Personal Tax Allowance: Key Takeaways

  • The standard personal tax allowance is £12,570 — the amount of income you can earn before income tax applies.
  • The allowance has been frozen since 2021/22 and is set to remain at £12,570 until April 2031.
  • Above £100,000, the allowance reduces by £1 for every £2 of income. It reaches zero at £125,140, creating a 60% effective marginal rate in that band.
  • Scottish taxpayers receive the same personal tax allowance but face higher rates above it, making the taper zone more costly.
  • Pension contributions and Gift Aid donations can reduce adjusted net income and help preserve the allowance for higher earners.
  • Tax code errors — including emergency codes, multi-employment issues, and stale codes — can cause overpayment or underpayment.

Personal Tax Free Allowance FAQs

Q1: What is the personal tax allowance for 2026/27?

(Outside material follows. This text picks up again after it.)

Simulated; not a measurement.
{"formula": "ZnTe", "space_group": "P6_422", "property": "surface energy and band edges", "of": {"face": "(1 0 -1 2)", "termination": "ZnTe, with ZnTe at 0.49 Å and ZnTe at 0.98 Å beneath it as cut"}, "method": {"name": "r²SCAN+rVV10 on a slab, with HSE06 for the band edges that are marked so", "program": "dft", "known_error": "In our tests on ten faces, ionisation energies were on average 0.4 eV off in HSE06 and 0.8 in r²SCAN, and up to 1.1 and 1.7 too low (MgO), and seven faces' affinities 0.3 and 0.4 eV off on average, and up to 0.9 and 1.2; the surface energy is untested."}, "notes": ["The cut breaks 7.7 Zn–Te (2.68 Å) bonds per nm², for the two new faces together.", "The slab is bare and stoichiometric. A learned potential (PET-OMat) chose its cut and starting positions, from which r²SCAN+rVV10 relaxed it, with its middle held. A reconstruction may have been missed.", "The remaining notes are on the crystal's structure and ground state.", "Without spin–orbit coupling, a narrow gap in r²SCAN+rVV10 of a compound of Sb, Te, Hg or Tl can be too wide as well as too narrow.", "With spin–orbit coupling a gap in r²SCAN+rVV10 is usually too narrow, so it needn't be nearer the real one than the gap without."], "caution": "Some of these results are doubtful; see the notes after them.", "values": {"surface_energy_J_per_m2": 0.39, "ionisation_energy_eV": 5.33, "electron_affinity_eV": 4.27, "ionisation_energy_hse06_eV": 5.54, "electron_affinity_hse06_eV": 4.11, "gap_at_face_eV": 1.06, "tensile_surface_stress_averaged_over_directions_N_per_m": 0.5, "outer_atoms_move_out_from_slab_middle_A": {"Zn": -0.98, "Te": 0.24}}, "measured": ["Measured on ZnTe (cubic, F-43m): electron affinity 3.5 eV.", "Measured on ZnTe (F-43m): electron affinity 3.53 eV.", "Measured on ZnTe (F-43m): ionisation energy 5.79 eV.", "Measured on ZnTe (cubic): ionisation energy 5.76 eV (298 K, photoelectric threshold).", "Measured on ZnTe (F-43m): surface energy 0.56 J/m² ((110) face, fracture energy, fracture experiments)."], "structure": {"cell": {"a": 4.272, "c": 9.674}, "sites": [["Zn", "3c", 0.5, 0, 0], ["Te", "3d", 0.5, 0, 0.5]], "relaxed_in": "r²SCAN+rVV10", "starting_structure": "a calculated one from the Materials Project", "slab": {"atoms": 42, "thickness_A": 20.6, "surface_cell": {"a": 4.27, "b": 12.18, "gamma": 90.0}}}, "ground_state": {"method": "r²SCAN+rVV10", "program": "dft", "energy_above_hull_meV_per_atom": 141, "magnetic_order": "none"}, "notes_on_the_results": {"notes": ["Relaxing forms new Zn–Te bonds of 2.98 Å in place of severed ones.", "It moves Zn atoms by up to 1.1 Å, so the values are of a face that has rearranged, and may no longer end as it was cut.", "The values leave out spin–orbit coupling, which takes the crystal's gap from 1.06 to 0.92 eV, and can move both band edges.", "The remaining notes are on the crystal's structure and ground state.", "The crystal's relaxation began in space group P3_121 with 6 atoms in the primitive cell, and ended within 0.03 Å of the higher symmetry of space group P6_422.", "The crystal lies 141 meV per atom above another structure of this formula, a measured one (COD 1540181) in space group F-43m."]}, "run_times": {"this_property": ["The learned potential PET-OMat, first guess at the structure, which DFT may not use (6 atoms): 11 s on 4 vCPUs (AMD EPYC).", "The learned potential PET-OMat, screening and relaxations of candidate slabs, 3 runs (at most 128 atoms): from 53 s (1 face) to 5.8 min (13 faces) on 16 vCPUs, summing to 8.5 min.", "r²SCAN+rVV10 relaxation in a fixed cell, 8 runs (cell with vacuum): from 22 s (24 atoms, 8 k-points, 5 steps) to 5.0 min (84 atoms, 12 k-points, 9 steps) on 16 vCPUs (AMD EPYC), summing to 11 min.", "r²SCAN+rVV10 single point, 9 runs (cell with vacuum): from 16 s (30 atoms, 10 k-points) to 2.0 min (84 atoms, 14 k-points) on 16 vCPUs (AMD EPYC), summing to 6.3 min.", "r²SCAN+rVV10 single point, 6 runs: from 13 s (6 atoms, 90 k-points) to 55 s (12 atoms, 140 k-points) on 4 vCPUs (AMD EPYC), summing to 2.6 min.", "r²SCAN+rVV10 single point with band energies, 4 runs (cell with vacuum): from 64 s (36 atoms, 15 k-points, bands at 21 k-points) to 4.7 min (84 atoms, 14 k-points, bands at 15 k-points) on 16 vCPUs (AMD EPYC), summing to 10 min.", "r²SCAN+rVV10 single point with band energies, 2 runs (6 atoms, bands at 1 k-point): 6 s (75 k-points) and 7 s (144 k-points) on 4 vCPUs (AMD EPYC).", "HSE06 single point with band energies (6 atoms, 144 k-points, bands at 3 k-points): 44 s on 16 vCPUs (AMD EPYC).", "HSE06 single point, 3 runs (cell with vacuum): from 50 s (24 atoms, 6 k-points) to 3.1 min (60 atoms, 3 k-points) on 16 vCPUs (AMD EPYC), summing to 4.8 min.", "Together these used 11 vCPU-hours.", "These runs were for 4 cuts of its faces together."]}}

A: The standard personal tax allowance for 2026/27 is £12,570. This is the amount of income you can receive before income tax applies. The allowance has been frozen since 2021/22 and is set to remain until April 2031.

Q2: At what income does the personal tax allowance start to reduce?

A: The personal tax allowance begins to reduce once adjusted net income exceeds £100,000. For every £2 above this threshold, the allowance reduces by £1. It reaches zero at £125,140.

Q3: Can I increase my personal tax allowance?

A: Yes, in some circumstances. Marriage Allowance allows transfer of up to £1,260 from a lower-earning partner to a higher earner. Blind Person’s Allowance adds £3,130. Successful job expense relief claims may also increase the allowance in your tax code.

Q4: Is the personal tax allowance the same in Scotland?

A: The £12,570 allowance applies across the UK, including Scotland. Income tax rates above the allowance differ for Scottish taxpayers under Scottish Government bands. The effective marginal rate in the taper zone may be higher in Scotland.

Q5: How do I check my personal tax allowance is correct?

A: Check your allowance and tax code through the HMRC app or your online personal tax account at gov.uk. If it looks incorrect, contact HMRC to request a review. Where overpayment has occurred, a correction may result in a refund.